Problem description: Show every line of the data where the word "level" can be found.

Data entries
{"compound": "YCu7O12", "space_group": "Im-3", "system": "neutral O vacancy, 40-atom cell", "method": "HSE12", "remark": "doubtful: the cells may be in different spin or electronic states, so their differences needn't come from the stated change", "density of states within about 0.4 eV of the Fermi level [states/eV per atom]": 0.150}
{"compound": "stannite Cu2CdSiTe4(1 0 0) slab", "system": "15.2 Å thick film", "method": "TM", "electron affinity [eV]": 4.59}
{"compound": "Sc2Hf2PdPt11", "space_group": "I4/mmm", "method": "MACE-MPA-0 (machine-learned potential)", "transverse speed of sound in a polycrystal [km/s]": 2.384, "elastic Debye temperature [K]": 312.9}
{"compound": "In3 Te2", "system": "(11-20) film, about 9 Å thick, with scandium in place of the outermost indium", "method": "DFT (LDA)", "ionization energy [eV]": 4.27}
{"compound": "Ba2 Bi1 K1 O5", "space_group": "Immm, orthorhombic", "system": "P replacing O (P_O) (next to 1 Bi), 1 out of 20", "method": "hybrid DFT (HSE06)", "lattice constant a [Å]": 4.328, "lattice constant b [Å]": 6.567, "lattice constant c [Å]": 12.24, "mean distance from the doped site to its nearest neighbour [Å]": 2.514, "change in volume per atom [%]": 3.524}
{"compound": "Ag1 Cu2 P1 S4", "space_group": "I-42m, tetragonal", "method": "DFT (r2SCAN)", "lattice constant a [Å]": 5.505, "lattice constant c [Å]": 9.726}
{"compound": "Mo1 Re1 S3 Te1", "space_group": "Pm, monoclinic", "system": "neutral Li interstitial (Li_i), 24 atoms per supercell", "method": "r2SCAN+SOC", "density of states within about 0.4 eV of the Fermi level [states/eV per atom]": 0.384}
{"compound": "Ag2 F8 Pd1 Sn1(1 1 0) slab", "space_group": "P-1, triclinic", "system": "11.2 Å thick film", "method": "DFT (r2SCAN)", "mean distance to the nearest neighbour [Å]": 2.040, "distance between the film's outermost nuclei [Å]": 10.40, "shortest distance between two atoms [Å]": 1.942}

Solution:
{"compound": "YCu7O12", "space_group": "Im-3", "system": "neutral O vacancy, 40-atom cell", "method": "HSE12", "remark": "doubtful: the cells may be in different spin or electronic states, so their differences needn't come from the stated change", "density of states within about 0.4 eV of the Fermi level [states/eV per atom]": 0.150}
{"compound": "Mo1 Re1 S3 Te1", "space_group": "Pm, monoclinic", "system": "neutral Li interstitial (Li_i), 24 atoms per supercell", "method": "r2SCAN+SOC", "density of states within about 0.4 eV of the Fermi level [states/eV per atom]": 0.384}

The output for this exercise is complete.